While not necessarily necessary to the series at large, this is a fun little tale. I really like the inclusion that Atticus managed to annoy an elemental, really good fun.
If you have read this before in Carniepunk, this is essentially the same story. The world building is a bit tighter, clears up some inconsistencies. The ending is slightly changed to be better, too. Overall, slightly stronger story. If you’re wondering if you should read this one again, since you already have, I don’t think you have to, no. You can read the last page to get most of the changes.
Gold Dust Druid
A longer short story than some of the others, but mildly entertaining. Once again Hearne spins a tale where Atticus is at a place or person of consequence when it is necessary for him to be there. At least this time it is at the behest of an elemental, who has no stake in anything but the land.
Again, this story is not necessary to the series at large. It is just an interlude during the time Atticus is training Granuaile.
The Bogeyman of Boora Bog
This is a very short tale of Owen’s to Greta where he tries to explain why Atticus isn’t that bad of a person, but perhaps he taught him wrong because apparently he is a bad person after all.
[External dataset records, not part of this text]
Relaxed structures: TiCu2Ga

The crystal structure of TiCu2Ga was changed from Fm-3m to F-43m or P4/mmm. The composition was held, and the atoms and the lattice relaxed within each structure's symmetry.

TiCu2Ga (Fm-3m), relaxed in TM (VASP):
{"group": "Fm-3m", "cell": {"a": 5.944}, "sites": [["Cu", "8c", 0.25, 0.25, 0.25], ["Ga", "4b", 0, 0, 0.5], ["Ti", "4a", 0, 0, 0]]}

TiCu2Ga (Fm-3m), relaxed in r2SCAN+SOC (our DFT code):
{"group": "Fm-3m", "cell": {"a": 5.962}, "sites": [["Cu", "8c", 0.25, 0.25, 0.25], ["Ga", "4b", 0, 0, 0.5], ["Ti", "4a", 0, 0, 0]]}

TiCu2Ga (F-43m), relaxed in PBEsol (our DFT code):
{"group": "F-43m", "cell": {"a": 5.949}, "sites": [["Cu", "4a", 0, 0, 0], ["Cu", "4c", 0.25, 0.25, 0.25], ["Ga", "4d", 0.25, 0.25, 0.75], ["Ti", "4b", 0, 0, 0.5]]}

TiCu2Ga (F-43m), relaxed in TM (VASP):
{"group": "F-43m", "cell": {"a": 5.956}, "sites": [["Cu", "4a", 0, 0, 0], ["Cu", "4c", 0.25, 0.25, 0.25], ["Ga", "4d", 0.25, 0.25, 0.75], ["Ti", "4b", 0, 0, 0.5]]}

TiCu2Ga (F-43m), relaxed in r2SCAN+SOC (our DFT code):
{"group": "F-43m", "cell": {"a": 5.98}, "sites": [["Cu", "4a", 0, 0, 0], ["Cu", "4c", 0.25, 0.25, 0.25], ["Ga", "4d", 0.25, 0.25, 0.75], ["Ti", "4b", 0, 0, 0.5]]}

TiCu2Ga (P4/mmm), relaxed in PBEsol (our DFT code):
{"group": "P4/mmm", "cell": {"a": 3.794, "c": 3.733}, "sites": [["Cu", "2e", 0, 0.5, 0.5], ["Ga", "1c", 0.5, 0.5, 0], ["Ti", "1a", 0, 0, 0]]}

TiCu2Ga (P4/mmm), relaxed in LDA (GPAW):
{"group": "P4/mmm", "cell": {"a": 3.75, "c": 3.707}, "sites": [["Cu", "2e", 0, 0.5, 0.5], ["Ga", "1c", 0.5, 0.5, 0], ["Ti", "1a", 0, 0, 0]]}

TiCu2Ga (P4/mmm), relaxed in TM (VASP):
{"group": "P4/mmm", "cell": {"a": 3.789, "c": 3.742}, "sites": [["Cu", "2e", 0, 0.5, 0.5], ["Ga", "1c", 0.5, 0.5, 0], ["Ti", "1a", 0, 0, 0]]}

TiCu2Ga (P4/mmm), relaxed in r2SCAN+SOC (our DFT code):
{"group": "P4/mmm", "cell": {"a": 3.81, "c": 3.762}, "sites": [["Cu", "2e", 0, 0.5, 0.5], ["Ga", "1c", 0.5, 0.5, 0], ["Ti", "1a", 0, 0, 0]]}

It is a story of contradictions.
I enjoyed the story very much. I really like the way Hearne spun the tale from Owen’s perspective. However, I think the lesson being told at the end is completely out of character for Owen and drags you out of the emersion.
Also, ew. Angry people sex. I really dislike this relationship between these two.
What the fuck was this? The entire series, Hearne has strayed far, far away from writing sex scenes, and now he writes some really weird BDSM scene where at the end of it, it leads to the breaking of what BDSM means in its entirety? Seriously, I am so glad Perun dumped her ass. I never really liked their relationship, but fuck that was bad.
This is a medium length short story that takes place after Staked and The Purloined Poodle, and if you haven’t read both of those you may be confused on some of the things happening in this. This was pretty boring and mostly just highlighted how much I really, really dislike Granuaile. She is such a pretentious little shit. For how long it is, not much happens in it other than Granuaile going vampire hunting.
This starts taking place during Blood Pudding. It is a medium long short story with Owen at the helm. I got distracted while reading this because I felt like it overwrote some of the rules that were set up in the first five books of the series on how apprentices were taught. I really don’t like how Hearne handled this whole teaching thing.
The foreshadowing for how the epilogue to this series is going to be in this is unreal, as well. I am not going to be surprised at all when I get to the end of the last book. I’m also growing to dislike Owen as a character. At first he was exactly what the series needed, but through this short story he has become a watered down character. Similar to other characters. Boring.
The End of Idylls
This was a nice, short, emotional short story. It takes place directly after Haunted devils and directly before Scourged. I appreciated its inclusion in the collection.